We are confident that with the new spirit of truth and reconciliation which now prevails in South Africa that our submission will not go unheard. We too are part of a country in transition. We seek the truth in these matter so that no one, not even those in high places in sovereign governments, can escape liability for human rights abuses. Only when all parties to a conflict can accept their own share of responsibility for that conflict, can true healing and lasting reconciliation take place.

Representatives of the Relatives for Justice are willing to attend any hearing in South Africa to expand on this submission if necessary and to meet any members of your commission which may travel to Northern Ireland if it is considered necessary to gather evidence material to the investigation.

Enclosed with this submission:

1.
Human Rights and Legal Defence in Northern Ireland: The Intimidation of Defence Lawyers, The Murder of Pat Finucane
: Lawyers Committee for Human Rights (New York).

2.
Collusion 1990–1994
, Relatives for Justice.

3.
Brian Nelson & the Re-arming of the Loyalist Death Squads
(Sinn Féin, Belfast).

4.
The Independent
, extract 9 January 1992.

5.
The Sunday Tribune
, extract 26 January 1992.

6.
The Sunday Tribune
, extract 9 February 1992.

Further Submission to the Cameron Commission of Enquiry By Relatives for Justice, Belfast, Northern Ireland

We understand that a hearing into proposed procedures for the implementation of government policy in relation to international arms dealings will be held in Capetown later this month.

We refer specifically to page 10 of our previous submission sent on 5 June 1995.

We cannot and would not attempt to dictate policy to the South African government in relation to any of its affairs.

We express no view as to the moral or ethical questions arising from the manufacture and international trade in arms.

We are only concerned to ensure that innocent people are not murdered due to the unlawful purchase and transportation of those arms.

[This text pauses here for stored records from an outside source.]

Please note that all values here are machine-learned estimates of the indicated method's results, not actual calculations or measurements. Some random noise has been added.

Property: interstitial-to-cluster binding energy; system: an interstitial F atom attached to a cluster of four B substituted next to a vacancy in diamond cubic Si (Fd-3m) (remark: all defects neutral); ML-predicted hybrid DFT (HSE06) value: about 2.89 eV.
The ML-predicted hybrid DFT (HSE06) binding energy (positive if they attract) (between neutral defects) for a N–Hf defect pair (N_Ge–Hf_i) in zinc-blende SiGe (an ordered alloy) is 2.82 eV.
With ML-predicted hybrid DFT (HSE06), the binding energy (positive if they attract) (between neutral defects) for the Cr-Ta pair (Cr_i–Ta_i) in zinc blende SiGe (F-43m, #216, ordered alloy) is 0.8 eV.
ML-predicted hybrid DFT (HSE06) total binding energy for a monovacancy with two Si and two Se substituted in its first shell in diamond-cubic Ge (remark: all defects neutral): about 4.29 eV.
With the ML-predicted hybrid DFT (HSE06) functional, the pair binding energy for neutral defects (positive = bound) for a vacancy on the Ge sublattice neighboring a Ba-for-Si substitution (VGe–BaSi) in zinc-blende SiGe (modeled as an ordered alloy) works out to 2.5 eV.
Based on ML-predicted hybrid DFT (HSE06), the binding energy (positive if they attract) (between neutral defects) for interstitial vanadium next to an In substitutional in diamond cubic Si is estimated at about 1.4 eV.
We report the ML-predicted hybrid DFT (HSE06) cluster binding energy (isolated neutral vacancy and dopants minus the neutral cluster) for the vacancy-centred Mg3AlV cluster in Ge as 3.4 eV.
According to ML-predicted hybrid DFT (HSE06), the binding energy (positive if they attract) (between neutral defects) for a pair made of a scandium interstitial defect and bromine substituting for germanium in zinc-blende SiGe (F-43m, chemically ordered alloy) equals 2.47 eV.
Note that the ML-predicted hybrid DFT (HSE06) trapping energy (energy released when the neutral cluster binds one more neutral interstitial) for the complex formed when an interstitial W atom joins a cluster of three S substituted next to a vacancy in diamond cubic Si (Fd3̄m) is about 1.7 eV.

There is a widespread belief in Northern Ireland and beyond that South African arms have been used in the past to murder innocent people in Northern Ireland. We have set this out in our first submission. Although there is at present a cease-fire in force in our country, no proper negotiations have yet taken place between the parties to our conflict. The weapons referred to in our first submission remain in the hands of loyalist armed groups. We are hopeful that the question of removing these and all other weapons from those involved in the conflict will be addressed in future negotiations.

If there is any basis for our belief that the arms in question originated in South Africa, and that may be a matter for investigation or enquiry under a different remit, then we would implore the South African government to establish safeguards to ensure that arms transactions are conducted according to law and that international standards are applied.

We know that you are in a period of transition and that you have a difficult task to perform, but we only want to ensure that our people are protected in any future policy which may be implemented by your government.

We know that the majority of your people deplore the use of South African arms for the murder of innocent people.

We know that you are aware, as we are, that those who have no regard for the law or for the right of a people to live in peace without threat will ride roughshod over constitutions, laws, regulations and procedures to accommodate their own political expediency and they will find weaknesses in any system of control or supervision.